The Q&A—on Career Advancement

With Villanova University’s Rita DiCarlo  

“I wish I would have been told to say ‘yes’ as much as possible and figure out the “how” later.”

Q: You are in the business of helping college students achieve their career goals. What are your top tips that apply at any point in a woman’s professional career?

Two tips that I believe are relevant across a woman’s entire career journey are:

  • You control and manage your professional brand
  • In order to be successful in the job search process, you must put in the work

The ability to develop and manage your professional brand is applicable at every point in a woman’s career. You build your professional brand in obvious ways, from having a comprehensive LinkedIn profile, to developing a tailored resume.

However, you are also building this brand every day. Even day-to-day activities can be critical in how you are perceived. These include how you show up to work. Do you follow through on your commitments? How do you operate in meetings? Do you provide constructive recommendations, or are you always voicing negative opinions? It is important to be thoughtful and self-reflective about your communication style, work ethic, and attitude, all of which have a cumulative effect in the creation your brand. You should also solicit feedback to truly understand how you are being received by your colleagues.

My other tip is that research and preparedness go a long way, regardless of whether you are early in your career or at a more senior level. I am often surprised when candidates are woefully unprepared for the job search and interview process. There is research to be done, from the identification of top companies within a sector and region to understanding recruiting channels and protocols.

These are the obvious ones, but you also need to understand the internal culture and assess the strategy and future vision of the organization if you are considering a career transition. Using LinkedIn and other professional networking platforms such as Villanova’s Nova Network to run a search and speak to a contact that has or is currently working for a specific company. This is a simple way to gain valuable insights, assess fit and best prepare for the interview and negotiation process. 

Q: When people talk about career advancement, they often talk about goal-setting, networking and mentoring. What do you think are some commonly overlooked strategies?  

There are several active tactics that can be overlooked when professionals consider career advancement strategies. One is conducting an individual SWOT analysis to identify existing strengths and weakness as well as opportunities and threats. The focus here is to best understand where you stand when comparing your current candidate profile against the next aspirant role. Although many employers may provide some level of insight into their employees’ capabilities during the review process, this is still an important individual exercise as we are not always thinking about our current role but our next transition. Leveraging qualifications and criteria from job descriptions can be helpful to best understand how to enhance your candidate profile before the next job search.

Additionally, professionals need to cultivate relationships and develop internal sponsors within their organizations. The idea of mentoring has been front and center with many companies, and a linchpin in career advancement strategy. However, relying on a mentor is not enough. There is a strong need to also identify sponsors. Sometimes mentoring and sponsorship seem synonymous, when in fact they are very different.
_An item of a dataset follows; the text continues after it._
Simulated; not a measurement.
{"reaction": "MoCl4 + AlI3 → MoCl3I + AlClI2", "what": "Exchange of ligands in the gas: Cl on Mo changes places with I on the Al of AlI3.", "about": "One reaction of two uncharged molecules in the gas. The first is a precursor for atomic layer or chemical vapour deposition, a fragment of one or the product of its earlier exchanges, and the other a co-reactant, etchant, by-product or radical that it may meet. Such reactions run where doses overlap, and are only analogues of those on a surface. The reaction was listed by rule, so the same pair may react faster in another way, and its molecules may never have been made. Each is taken as a monomer, though some, such as BH3 and many of Al's, dimerise. Formulas show which atoms are joined, and no multiple bonds.", "method": {"program": "PySCF 2.15.1, in Gaussian basis sets with density fitting. Elements beyond Kr have scalar-relativistic core potentials, and lighter ones no relativity.", "search": "The learned potential OrbMol-v2 searched each molecule's shapes, conformers and spins. It sought the path from random guesses with the bonds half made, and by drawing the free molecules together, and followed each saddle down on both sides. Isomers of one complex are taken to interconvert freely.", "structures": "The lowest few forms of each molecule and the lowest path's saddles were relaxed in ωB97X-D3(BJ), in def2-TZVP with def2-SVP on C and H. So were that path's intermediates, and the reactants' complex and the deepest one where the potential binds them by over 34 kJ/mol, in one whole spin. That functional also gave the harmonic vibrations (by finite differences), the dipoles, the Hirshfeld charges and the Mayer bond orders.", "energies": "Single points on those structures in def2-TZVPD, with no counterpoise correction. ωB97M-V is the main method, and each molecule has the spin that is lowest in it. Open shells are unrestricted, and so is a singlet saddle or d complex where ωB97X-D3(BJ) finds that lower. Those states were tested for stability only in that functional, from which the others start. r²SCAN has no exact exchange, and usually puts barriers too low. Spin–orbit coupling is left out, but for the levels of free O, OH and halogen atoms, which are from separate first-order PBE0 runs in our DFT code.", "CCSD(T)": "On restricted Hartree–Fock orbitals with a frozen core, in def2-TZVPP, plus MP2's change on going to def2-QZVPP. It isn't extrapolated to a complete basis. Transition metals' outer s and p shells, and the d shells of Ga to Br and In to I, are correlated in these valence bases with no counterpoise correction, which overbinds their saddles and complexes (by 9 to 26 kJ/mol, or 16 to 39%, in three tests in MP2).", "thermal_terms": "Ideal gases at 1 bar, of rigid rotors with unscaled harmonic vibrations, each in one conformer. The entropy of modes under about 100 cm⁻¹ is damped by Grimme's formula. All the methods share these terms.", "rates": "Transition-state theory from the free reactants over each saddle, with Eckart's tunnelling. That is in series with their meeting, as hard spheres 5 Å across, and with the products' parting, by detailed balance with such a meeting (or for a single product, with its falling apart at kT/h). They're forward rates, in the limit of high pressure, with any complex in a steady state. An error of 10 kJ/mol changes one eightfold at 300 °C. The shared entropies' error can be tenfold too, and isn't in the spread."}, "known_errors": ["Against measurements on small molecules, ωB97M-V missed three of our five marks. Its reaction enthalpies are off by 7 kJ/mol on average (8%) in 27 cases with no transition metal, which passed, and by 20 (24%) in 14 with one, which missed. Its 16 rates of abstraction are off threefold on average, which passed. Its 12 other rates are off twentyfold, and their changes between like cases by 106%, which missed. The worst are its only two of transition metals: Ti(NMe2)4 with NH3 is ten million times too slow, for no known reason, and Fe(CO)4 with H2, which changes spin, 20,000 times too fast. Its 20 activation energies are off by 7 kJ/mol (42%), which missed. In that order CCSD(T), which lacks that Ti case, is off by 6%, 16%, elevenfold, eightfold and 21%. Four more cases have no calculated rate. Nearly all the rates are of silanes and germanes, and none is of Mo, W, Ru, Rh or Ir, nor of an exchange between centres, a silylation, an addition to an oxo or a transfer of O.", "In 47 random cases with a rate, most of them small, a separate search from other random starts gave one over ten times higher in 1 (2%), by 300,000 times, and over ten times lower in 2."], "molecules": {"MoCl4": {"spin": "triplet", "other_spins_over_it_kJ_mol": {"singlet, as one determinant that mixes spins (⟨S²⟩ is 1.00 in ωB97M-V), so the pure spin's gap can be twice this": {"ωB97M-V": 33.9, "PW6B95-D3(BJ)": 32.3, "PBE0-D3(BJ)": 35.2, "r²SCAN-D4": 42.2}}, "reacting_bonds": ["Mo–Cl 2.22 Å, order 1.12"], "charges_e": ["Mo +0.61"], "dipole_D": 0.01, "symmetry_number": 12}, "AlI3": {"spin": "singlet", "reacting_bonds": ["Al–I 2.43 Å, order 1.29"], "charges_e": ["Al +0.35"], "dipole_D": 0.01, "symmetry_number": 6}, "MoCl3I": {"spin": "triplet", "other_spins_over_it_kJ_mol": {"singlet, as one determinant that mixes spins (⟨S²⟩ is 1.00 in ωB97M-V), so the pure spin's gap can be twice this": {"ωB97M-V": 33.8, "PW6B95-D3(BJ)": 31.6, "PBE0-D3(BJ)": 34.6, "r²SCAN-D4": 41.2}}, "reacting_bonds": ["Mo–I 2.54 Å, order 1.26"], "charges_e": ["Mo +0.54"], "dipole_D": 0.36, "symmetry_number": 3}, "AlClI2": {"spin": "singlet", "reacting_bonds": ["Al–Cl 2.07 Å, order 1.26"], "charges_e": ["Al +0.41"], "dipole_D": 0.55, "symmetry_number": 2}}, "reaction_enthalpy_at_298_K_kJ_mol": {"ωB97M-V": -16.1, "PW6B95-D3(BJ)": -18.5, "PBE0-D3(BJ)": -16.2, "r²SCAN-D4": -18.6, "CCSD(T)": -23.5, "range": "7.4 kJ/mol, 40% of their mean size", "signs": "agree"}, "of_which_zero_point_kJ_mol": 0.3, "reaction_entropy_at_298_K_J_mol_K": 19.3, "ωB97M-V_reaction_free_energy_at_1_bar_kJ_mol": {"100 °C": -23.4, "200 °C": -25.3, "300 °C": -27.3, "400 °C": -29.3}, "paths": [{"whole_spin": "triplet", "tries": 64, "path": "The lowest found. A lower one may exist.", "stages": [{"no_barrier": "On the potential the free reactants can fall together into an intermediate with both the old and the new bonds with no barrier. ωB97X-D3(BJ) single points at 16 places on that approach, from -22 to -142 kJ/mol over those molecules in their lowest spins, show none over 4 kJ/mol, though one between two of them wouldn't show, and that functional and basis tend to bind more than ωB97M-V does."}, {"no_barrier": "On the potential the free products can fall together into an intermediate with both the old and the new bonds with no barrier. ωB97X-D3(BJ) single points at 20 places on that approach, from +7 to -108 kJ/mol over those molecules in their lowest spins, show none over 4 kJ/mol, though one between two of them wouldn't show, and that functional and basis tend to bind more than ωB97M-V does."}], "lowest_complexes_found": [{"what": "the products' complex", "enthalpy_over_the_free_reactants_at_298_K_kJ_mol": {"ωB97M-V": -92.6, "PW6B95-D3(BJ)": -100.7, "PBE0-D3(BJ)": -96.7, "r²SCAN-D4": -86.9, "range": "13.8 kJ/mol, 15% of their mean size", "signs": "agree"}, "entropy_at_298_K_J_mol_K": -168.6, "parting": ["Mo–Cl 2.57 Å, order 0.52", "Al–I 4.39 Å, order 0.00"], "forming": ["Mo–I 2.53 Å, order 1.37", "Al–Cl 2.19 Å, order 0.80"], "other_bonds_between_the_two": ["Cl–Al 2.29 Å, order 0.61"], "charge_on_the_first_reactants_atoms_e": 0.04, "spin_on_them": 1.91}, {"what": "an intermediate with both the old and the new bonds", "enthalpy_over_the_free_reactants_at_298_K_kJ_mol": {"ωB97M-V": -82.0, "PW6B95-D3(BJ)": -89.4, "PBE0-D3(BJ)": -87.2, "r²SCAN-D4": -73.5, "range": "15.9 kJ/mol, 19% of their mean size", "signs": "agree"}, "entropy_at_298_K_J_mol_K": -166.3, "parting": ["Mo–Cl 2.58 Å, order 0.50", "Al–I 2.64 Å, order 0.58"], "forming": ["Mo–I 2.64 Å, order 0.92", "Al–Cl 2.19 Å, order 0.82"], "charge_on_the_first_reactants_atoms_e": -0.04, "spin_on_them": 1.96}]}], "rates": {"no_saddle": "The methods enter only by the reaction's free energy, so their agreement says nothing of the rate's error.", "°C": [100, 200, 300, 400], "log10_rate_constant_cm3_per_molecule_and_s": {"hard spheres": [-9.7, -9.7, -9.7, -9.6]}, "ωB97M-V_log10_chance_per_collision": [0.0, 0.0, 0.0, 0.0], "ωB97M-V_limited_at_300_°C_by": "the reactants' meeting, so this is only a ceiling, and the need to line up can make the real rate far lower"}, "run_times": ["search over shapes, conformers and spins, with the learned potential OrbMol-v2, 4 runs (4 to 5 atoms): 13 to 18 s each on 4 vCPUs (AMD EPYC).", "ωB97X-D3(BJ) relaxations and vibrations, and single points in four functionals, in PySCF, 2 runs (5 atoms): 1,090 to 3,199 s each on 16 vCPUs (AMD EPYC).", "ωB97X-D3(BJ) relaxations and vibrations, and single points in four functionals, in PySCF, 2 runs (4 atoms): 91 to 127 s each on 8 vCPUs (AMD EPYC).", "search for a reaction's path, with the learned potential OrbMol-v2 (9 atoms): 148 s on 16 vCPUs (AMD EPYC).", "ωB97X-D3(BJ) single points along a path, in PySCF, 2 runs (9 atoms): 2,279 to 2,761 s each on 16 vCPUs (AMD EPYC).", "ωB97X-D3(BJ) relaxation of a complex, its vibrations, and single points in four functionals, in PySCF, 3 runs (9 atoms): 3,099 to 6,542 s each on 16 vCPUs (AMD EPYC).", "CCSD(T) in a triple-zeta basis, and MP2 in that and a quadruple-zeta one, in PySCF, 2 runs (5 atoms): 1,144 to 2,887 s each on 16 vCPUs (AMD EPYC, Intel Xeon).", "CCSD(T) in a triple-zeta basis, and MP2 in that and a quadruple-zeta one, in PySCF, 2 runs (4 atoms): 207 to 289 s each on 8 vCPUs (AMD EPYC)."]}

Mentors can provide guidance and support whereas sponsors can create tangible opportunities. Sponsors can be cultivated in various departments, levels, and roles; these individuals are there to advocate for you to be added to projects, committees, and generally ensure you are front of mind when you are not in the room. It is important to have guidance and support to help prepare you for career growth, but developing sponsors is the next step in gaining traction in your organization.

Q: How have the rules of career advancement changed over the past 10 years?

One rule of career advancement that has changed is the stigma around “job hopping.” This was a major concern for job seekers in the past. However, rapidly changing technology and corporations offering more flexibility has led to a more recent shift in perception.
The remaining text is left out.